Exercise
After locating the line that contains "SevenNet-l3i5 (machine-learned potential)" in the data below, set down exactly that line and each one after it through the line that contains "strain normal to the (100) plane: -1.339 %", and nothing more.
#### Input records ####
DFT results

r2SCAN meta-GGA predicts that indium monophosphide (space group #216) (relaxed [111] tensile loading at a fixed hydrostatic pressure of −2 GPa, stress and strain measured from equilibrium at that pressure) has a deformation enthalpy at 15% elongation of 157.2 meV atom⁻¹, a deformation enthalpy at 16.2% elongation of 177.5 meV atom⁻¹ and a deformation enthalpy at 17.5% elongation of 197.0 meV atom⁻¹.
r2SCAN meta-GGA gives aluminium nitride (space group #186) (WZ structure, constant hydrostatic P = 8 GPa, tension ∥ [21̄1̄0], other σij relaxed, σ and ε referenced to the hydrostatic state at P) a deformation enthalpy at 13.8% elongation of 154.9 meV atom⁻¹, a deformation enthalpy at 14.4% elongation of 166.2 meV atom⁻¹ and a deformation enthalpy at 14.7% elongation of 171.8 meV atom⁻¹.
r2SCAN meta-GGA predicts that titanium(III) nitride (space group #225) ([100] tensile test at a constant confining pressure of 8 GPa, other stresses relaxed, stress and strain measured from the hydrostatically compressed state) (remark: past the first instability in r2SCAN) has a deformation enthalpy at 10% elongation of 128.6 meV atom⁻¹, a deformation enthalpy at 12.5% elongation of 182.4 meV atom⁻¹, a deformation enthalpy at 15% elongation of 238.2 meV atom⁻¹, a deformation enthalpy at 17.5% elongation of 293.9 meV atom⁻¹ and a deformation enthalpy at 20% elongation of 348.1 meV atom⁻¹.
r2SCAN meta-GGA gives Ir (space group Fm-3m) (under a constant hydrostatic pressure of 4 GPa, in tension along [111], other stresses relaxed, stress and strain counted from the hydrostatic state) a deformation enthalpy at 1% elongation of 3.0 meV atom⁻¹, a deformation enthalpy at 2.5% elongation of 17.9 meV atom⁻¹, a deformation enthalpy at 5% elongation of 66.9 meV atom⁻¹ and a deformation enthalpy at 7.5% elongation of 140.5 meV atom⁻¹.
r2SCAN meta-GGA gives gallium monoarsenide (space group #216) ([100] tensile test at a constant confining pressure of 8 GPa, other stresses relaxed, stress and strain measured from the hydrostatically compressed state) a deformation enthalpy at 1% elongation of 0.6 meV atom⁻¹, a deformation enthalpy at 2.5% elongation of 3.8 meV atom⁻¹, a deformation enthalpy at 5% elongation of 15.6 meV atom⁻¹, a deformation enthalpy at 7.5% elongation of 35.6 meV atom⁻¹, a deformation enthalpy at 10% elongation of 64.1 meV atom⁻¹ and a deformation enthalpy at 12.5% elongation of 101.1 meV atom⁻¹.
r2SCAN meta-GGA gives copper (space group #225) ([111] tensile test at a constant confining pressure of 4 GPa, other stresses relaxed, stress and strain measured from the hydrostatically compressed state) (remark: past the first instability in r2SCAN) a deformation enthalpy at 22.5% elongation of 279.2 meV atom⁻¹, a deformation enthalpy at 25% elongation of 324.4 meV atom⁻¹, a deformation enthalpy at 27.5% elongation of 369.0 meV atom⁻¹ and a deformation enthalpy at 30% elongation of 412.5 meV atom⁻¹.
r2SCAN meta-GGA predicts that tantalum(III) nitride (space group #187) (isostructural with WC, tensile axis [0001], superposed isotropic pressure held at 4 GPa, remaining stresses relaxed, stress and strain with respect to the hydrostatically compressed crystal) has a deformation enthalpy at 15% elongation of 490.3 meV atom⁻¹.
r2SCAN meta-GGA predicts that cobalt disilicide (space group #225) (CaF2-type, uniaxial tensile stress along [111] superimposed on a fixed hydrostatic pressure of 4 GPa, other stresses relaxed, stress and strain measured from the pressurized state) has a deformation enthalpy at 1% elongation of 1.0 meV atom⁻¹, a deformation enthalpy at 2.5% elongation of 6.0 meV atom⁻¹, a deformation enthalpy at 5% elongation of 22.5 meV atom⁻¹, a deformation enthalpy at 7.5% elongation of 46.1 meV atom⁻¹ and a deformation enthalpy at 8.8% elongation of 59.2 meV atom⁻¹.
r2SCAN meta-GGA predicts that gallium mononitride (space group #186) (WZ structure, constant hydrostatic P = 8 GPa, (0001)[11̄00] shear loading, other σij relaxed, stress and strain referenced to the unsheared crystal at P) has a strain enthalpy at 1.4% shear strain of 0.7 meV atom⁻¹, a strain enthalpy at 3.5% shear strain of 4.0 meV atom⁻¹, a strain enthalpy at 7% shear strain of 16.1 meV atom⁻¹, a strain enthalpy at 10.5% shear strain of 36.0 meV atom⁻¹, a strain enthalpy at 14% shear strain of 63.1 meV atom⁻¹ and a strain enthalpy at 17.5% shear strain of 96.8 meV atom⁻¹.
r2SCAN meta-GGA gives aluminium (space group #225) ([111] tensile test at a constant confining pressure of 4 GPa, other stresses relaxed, stress and strain measured from the hydrostatically compressed state) a deformation enthalpy at 1% elongation of 0.7 meV atom⁻¹, a deformation enthalpy at 2.5% elongation of 4.2 meV atom⁻¹, a deformation enthalpy at 5% elongation of 15.8 meV atom⁻¹, a deformation enthalpy at 7.5% elongation of 33.6 meV atom⁻¹, a deformation enthalpy at 10% elongation of 56.5 meV atom⁻¹ and a deformation enthalpy at 12.5% elongation of 83.5 meV atom⁻¹.
r2SCAN meta-GGA predicts that nickel monoaluminide (space group #221) ([100] tensile test at a constant confining pressure of 8 GPa, other stresses relaxed, stress and strain measured from the hydrostatically compressed state) has a deformation enthalpy at 15% elongation of 60.8 meV atom⁻¹, a deformation enthalpy at 17.5% elongation of 78.2 meV atom⁻¹, a deformation enthalpy at 20% elongation of 96.5 meV atom⁻¹, a deformation enthalpy at 22.5% elongation of 116.8 meV atom⁻¹, a deformation enthalpy at 25% elongation of 139.0 meV atom⁻¹ and a deformation enthalpy at 27.5% elongation of 164.3 meV atom⁻¹.
r2SCAN meta-GGA gives elemental ruthenium (space group #194) ([0001] tensile test at a constant confining pressure of 8 GPa, other stresses relaxed, stress and strain measured from the hydrostatically compressed state) (remark: past the first instability in r2SCAN) a deformation enthalpy at 25% elongation of 878.0 meV atom⁻¹.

## Ni6InSn (space group P4/mmm)
revPBE results
energy of formation: -0.05 eV per atom

## SnGeO2 (space group P4/nmm, tetragonal)
HSE06@PBE results
calculated band gap: 1.54 eV

## phenacite-type germanium nitride, uniaxial strain ε = +1.5% along [1-100]
PET-MAD-S 1.6+D3(BJ) (machine-learned potential) results
volume: 12.3 Å³ per atom

## Nb2AsP (space group Pc, monoclinic), ε_biax = +3% in the (001) plane
DFT-PBEsol results
energy relative to the unstrained cell: 29.82 meV/atom
mean in-plane stress, positive in tension: 10.00 GPa

## Ni2GeSi (space group Pmc21), +1% biaxial strain in the (010) plane
DFT-PBEsol results
volume: 12.6 Å³ per atom

## GeTiSSe3 (space group P3m1, trigonal), pressure: 3 GPa
rev-vdW-DF2 results
volume: 20.1 Å³ per atom

## Sn2CS2 (space group I4/mmm, tetragonal)
DFT (LDA) results
density of states within about 0.2 eV of the Fermi level: 0.280 states/eV per atom

## Na2TaNbO6 (space group R3, rhombohedral)
vdW-DF-C09 results
energy of formation: -2.90 eV per atom

## HfZr3O8 (space group P-4m2, tetragonal), ε_biax = -2.4% in the (001) plane
PBEsol+SOC results
mean electron mass: 0.87 electron masses

## In2Ga3P5 (space group R3m, rhombohedral)
DFT-r2SCAN results
mean electron mass: 0.17 electron masses

## CdZnSSe (space group P3m1, trigonal)
PET-OMAD-S (machine-learned potential) results
energy of formation: -0.64 eV per atom

## tetragonal LaVO4 (space group I41/amd), +2% biaxial strain in the (100) plane
DFT-PBEsol results
mean electron mass: 1.21 electron masses

## ScGa2Al5N8 (space group P-42m, tetragonal)
SCAN results
calculated smallest direct gap: 3.776 eV

## BaCdBiF (space group P4/nmm, tetragonal), under uniaxial strain of +2% in the [001] direction, other dimensions fixed
DFT-PBEsol results
calculated band gap: 0.18 eV

## WMo3Te8 (space group P-6m2, hexagonal), uniaxial strain ε = +3% along [1-100]
rVV10 results
remark: doubtful
mean electron mass: 0.60 electron masses

## InGaAl2As2Sb2 (space group Cc, monoclinic)
SevenNet-l3i5 (machine-learned potential) results
shear modulus (Hill average): 21.78 GPa
Young's modulus (Hill average): 57.43 GPa
highest zone-centre vibration of the computed cell: 317.8 cm⁻¹
energy relative to the Fmm2 order: 0.910 meV/atom

## pyrite-type magnesium fluoride, pressure: 10 GPa
DFT-r2SCAN results
calculated band gap: 8.61 eV
experimental value: MgF2 (P42/mnm) at ambient pressure: band gap = 12.4 eV (reflectance)

## CsVBr3 (space group P63/mmc, hexagonal)
DFT-PBEsol results
remark: not the ground state
net moment: 0.60 μB per atom

## tin monoxide (SnO), two-dimensional (2D) nanosheet
LDA+SOC results
calculated band gap: 2.08 eV

## Ga2TeSe (space group P-6m2, hexagonal), uniaxial strain ε = +0.8% along [1-100]
PBEsol+D3(BJ) results
volume: 25.8 Å³ per atom

## Ba3SrTa2O9 (space group P-3m1, trigonal), ε_biax = +2% in the (11-20) plane
DFT-PBEsol results
calculated band gap: 3.31 eV

## copper antimony ditelluride (CuSbTe2) (space group R3m, rhombohedral)
PET-OMat-S (machine-learned potential) results
energy of formation: 0.07 eV per atom

## Co4GeSi3 (space group R3, rhombohedral), uniaxial strain ε = +1.5% along [0001]
DFT (LDA) results
energy relative to the unstrained cell: 2.234 meV/atom
uniaxial stress, positive in tension: 4.450 GPa

## YSc4InN6 (space group Cm, monoclinic), ε_biax = +2% in the (100) plane
DFT-r2SCAN results
longest distance from N to its first shell of neighbours: 2.444 Å
strain normal to the (100) plane: -1.339 %

## antimony (Sb), two-dimensional (2D) nanosheet
vdW-DF-cx results
mean in-plane Young's modulus of the sheet: 34.04 N/m

## TaW2MoS8 (space group P3m1, trigonal)
PBE+D3(BJ) results
volume: 17.7 Å³ per atom

## InGa3PAs3 (space group Pmm2), +1.5% uniaxial strain along [010]
DFT-PBE results
lattice constant a: 4.102 Å
lattice constant b: 8.319 Å
lattice constant c: 5.767 Å
density: 4.891 g/cm³
mean distance to the nearest neighbour: 2.473 Å
shortest distance from In to its first shell of neighbours: 2.565 Å

## WMoS2Se2 (space group P-6m2, hexagonal), ε_biax = -1.5% in the (0001) plane
GFN1-xTB (tight binding) results
remark: doubtful: it relaxed to a cell whose proportions differ from the given one's by over 8%
lowest optical phonon at the zone centre (negative if imaginary): 26.10 cm⁻¹

## VCr2AlO6 (space group R3, rhombohedral), ε_biax = +2% in the (0001) plane
PBE+U results
remark: not the ground state
largest spin moment on one atom: 3.049 μB

## Ba2Mn3As4 (space group I222)
DFT-PBE results
largest spin moment on one atom: 3.380 μB

## Sc5PtSb3 (space group P63/mcm, hexagonal), ε_biax = +3% in the (0001) plane
DFT-PBE results
calculated band gap: 0.00 eV

## face-centered cubic ruthenium
TPSS results
calculated band gap: 0.00 eV
experimental value: Ru (hexagonal, P63/mmc): band gap = 0 eV (a metal, no gap)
Crystal  Symmetry  Case  Method  Remark  Result
(100) tetragonal La-Ir-Ga compound LaIrGa3 surface  No. 107  8.6 Å film  DFT-r2SCAN  doubtful  DOS within ~0.2 eV of E_F 0.498 states/eV per atom
Ta-Fe-Rh compound Ta4FeRh  -  slab model of the (101) surface, about 8 Å thick, with Co for the outermost Fe  DFT-PBEsol  -  DOS within ~0.2 eV of E_F 1.137 states/eV per atom
Cu2InSeS2  Cc  (010) surface, 5.8 Å film  DFT (LDA)  -  DOS within ~0.2 eV of E_F 0.927 states/eV per atom
(0001) rhombohedral Co-Ga-Al compound Co3Ga2Al2 surface  No. 166  19.2 Å film  DFT-PBEsol  -  DOS within ~0.2 eV of E_F 0.755 states/eV per atom
trigonal Hg-Bi compound HgBi2  No. 164  -  v2-sregTM  -  DOS within ~0.2 eV of E_F 0.298 states/eV per atom
(10-10) rhombohedral strontium gold silicide SrAu6Si surface  No. 166  7.7 Å film  r2SCAN+rVV10  -  DOS within ~0.2 eV of E_F 0.280 states/eV per atom
monoclinic HfTaS2Se2  No. 12  freestanding sheet, 2 layers  r2SCAN+D3(BJ)  -  DOS within ~0.2 eV of E_F 0.387 states/eV per atom
NdCoGe2  Cmcm  -  mBEEF  -  DOS within ~0.2 eV of E_F 0.822 states/eV per atom; DOS spin polarization near E_F 34.63 %; maximum site-projected spin moment 2.924 Bohr magnetons
(111) cubic zirconium iridium boride Zr2Ir6B surface  No. 225  13.9 Å film  DFT-PBEsol  -  DOS within ~0.2 eV of E_F 0.461 states/eV per atom
(001) orthorhombic Mg-Ti-Ir compound Mg5TiIr6 surface  No. 71  19.5 Å film  r2SCAN+D3(BJ)  -  DOS within ~0.2 eV of E_F 0.419 states/eV per atom
(001) orthorhombic Sr-Pd-Bi compound SrPd5Bi2 surface  No. 71  11.5 Å film  DFT-r2SCAN  -  DOS within ~0.2 eV of E_F 0.675 states/eV per atom
(100) tetragonal Ca-Cu-Al compound CaCu2Al2 surface  No. 139  8.3 Å film  HISS  doubtful  DOS within ~0.2 eV of E_F 0.390 states/eV per atom
monoclinic yttrium nickel silicide Y2NiSi2  No. 12  -  DFT-HSE06  -  DOS within ~0.2 eV of E_F 0.570 states/eV per atom
(100) monoclinic V-Mo compound V7Mo2 surface  No. 12  13.5 Å film  r2SCAN+D3(BJ)-ATM  -  DOS within ~0.2 eV of E_F 1.207 states/eV per atom
(001) orthorhombic hafnium molybdenum germanide HfMoGe surface  No. 62  4.1 Å film  DFT-r2SCAN  -  DOS within ~0.2 eV of E_F 0.869 states/eV per atom
(010) monoclinic Ca-Ni-Sn compound Ca3Ni2Sn4 surface  No. 12  4.6 Å film  DFT-r2SCAN  -  DOS within ~0.2 eV of E_F 0.666 states/eV per atom
Mg2Sc6O  Fm-3m  (111) surface, 5.2 Å film  DFT-PBEsol  -  DOS within ~0.2 eV of E_F 1.718 states/eV per atom
(11-20) trigonal Rh-Pd compound RhPd surface  No. 156  5.4 Å film  rev-vdW-DF2  -  DOS within ~0.2 eV of E_F 1.873 states/eV per atom
cubic cesium sodium titanium chloride Cs2NaTiCl6  No. 225  -  DFT-PBEsol  -  DOS within ~0.2 eV of E_F 0.734 states/eV per atom; DOS spin polarization near E_F 100 %; G_H 12.81 GPa; E_VRH 32.40 GPa; C11 44.38 GPa; C12 12.23 GPa
tetragonal La-Cu-Zn compound La3Cu2Zn  No. 123  -  DFT-HSE06  -  DOS within ~0.2 eV of E_F 0.748 states/eV per atom
Mg-Cu compound MgCu5  -  slab model of the (110) surface, about 10 Å thick ({311} on the underlying cubic axes), with Ag for the outermost Cu  SOGGA  -  DOS within ~0.2 eV of E_F 0.326 states/eV per atom
(001) monoclinic V-Mo compound V2Mo5 surface  No. 12  13.6 Å film  DFT-HSE06  -  DOS within ~0.2 eV of E_F 0.508 states/eV per atom
tetragonal Ti-Ta-Co compound Ti2TaCo3  No. 123  -  r2SCAN+rVV10  -  DOS within ~0.2 eV of E_F 0.868 states/eV per atom
(10-10) hexagonal Y-Ni-In compound Y3NiIn5 surface  No. 189  6.4 Å film  vdW-DF-cx  doubtful  DOS within ~0.2 eV of E_F 0.949 states/eV per atom
(110) tetragonal Y-Pt-In compound Y2PtIn surface  No. 123  10.0 Å film  DFT-r2SCAN  -  DOS within ~0.2 eV of E_F 0.584 states/eV per atom
(10-10) hexagonal Zr-Pd-Al compound Zr2PdAl3 surface  No. 194  9.2 Å film  HSEsol+SOC  -  DOS within ~0.2 eV of E_F 0.715 states/eV per atom
(100) tetragonal strontium copper zinc germanide SrCuZnGe2 surface  No. 129  4.3 Å film  HSE03  doubtful  DOS within ~0.2 eV of E_F 0.336 states/eV per atom
MgHf2C  R-3m  (11-20) surface, 9.8 Å film  DFT-PBEsol  -  DOS within ~0.2 eV of E_F 0.721 states/eV per atom
Pt5Zn4Ga  P4/mmm  (101) surface, 8.4 Å film  rev-vdW-DF2  doubtful: the cells may differ in a second way, such as a distortion that only some of them made, so their differences needn't come from the stated change  DOS within ~0.2 eV of E_F 0.295 states/eV per atom
tetragonal Ta-V-Mo compound Ta2VMo3  No. 123  -  DFT-PBEsol  -  DOS within ~0.2 eV of E_F 0.677 states/eV per atom; G_H 73.46 GPa; E_VRH 200.3 GPa; C11 397.1 GPa; C12 162.5 GPa; C13 168.2 GPa
tetragonal Ti2NbC2N  No. 107  -  DFT-PBEsol  -  DOS within ~0.2 eV of E_F 0.350 states/eV per atom; G_H 204.7 GPa; E_VRH 498.5 GPa; C11 554.7 GPa; C12 193.8 GPa; C13 140.5 GPa
NiAu2Zn2  -  (001) film, about 11 Å thick (on the ordered crystal's own axes)  DFT (LDA)  -  DOS within ~0.2 eV of E_F 0.447 states/eV per atom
####
Answer to the exercise
SevenNet-l3i5 (machine-learned potential) results
shear modulus (Hill average): 21.78 GPa
Young's modulus (Hill average): 57.43 GPa
highest zone-centre vibration of the computed cell: 317.8 cm⁻¹
energy relative to the Fmm2 order: 0.910 meV/atom

## pyrite-type magnesium fluoride, pressure: 10 GPa
DFT-r2SCAN results
calculated band gap: 8.61 eV
experimental value: MgF2 (P42/mnm) at ambient pressure: band gap = 12.4 eV (reflectance)

## CsVBr3 (space group P63/mmc, hexagonal)
DFT-PBEsol results
remark: not the ground state
net moment: 0.60 μB per atom

## tin monoxide (SnO), two-dimensional (2D) nanosheet
LDA+SOC results
calculated band gap: 2.08 eV

## Ga2TeSe (space group P-6m2, hexagonal), uniaxial strain ε = +0.8% along [1-100]
PBEsol+D3(BJ) results
volume: 25.8 Å³ per atom

## Ba3SrTa2O9 (space group P-3m1, trigonal), ε_biax = +2% in the (11-20) plane
DFT-PBEsol results
calculated band gap: 3.31 eV

## copper antimony ditelluride (CuSbTe2) (space group R3m, rhombohedral)
PET-OMat-S (machine-learned potential) results
energy of formation: 0.07 eV per atom

## Co4GeSi3 (space group R3, rhombohedral), uniaxial strain ε = +1.5% along [0001]
DFT (LDA) results
energy relative to the unstrained cell: 2.234 meV/atom
uniaxial stress, positive in tension: 4.450 GPa

## YSc4InN6 (space group Cm, monoclinic), ε_biax = +2% in the (100) plane
DFT-r2SCAN results
longest distance from N to its first shell of neighbours: 2.444 Å
strain normal to the (100) plane: -1.339 %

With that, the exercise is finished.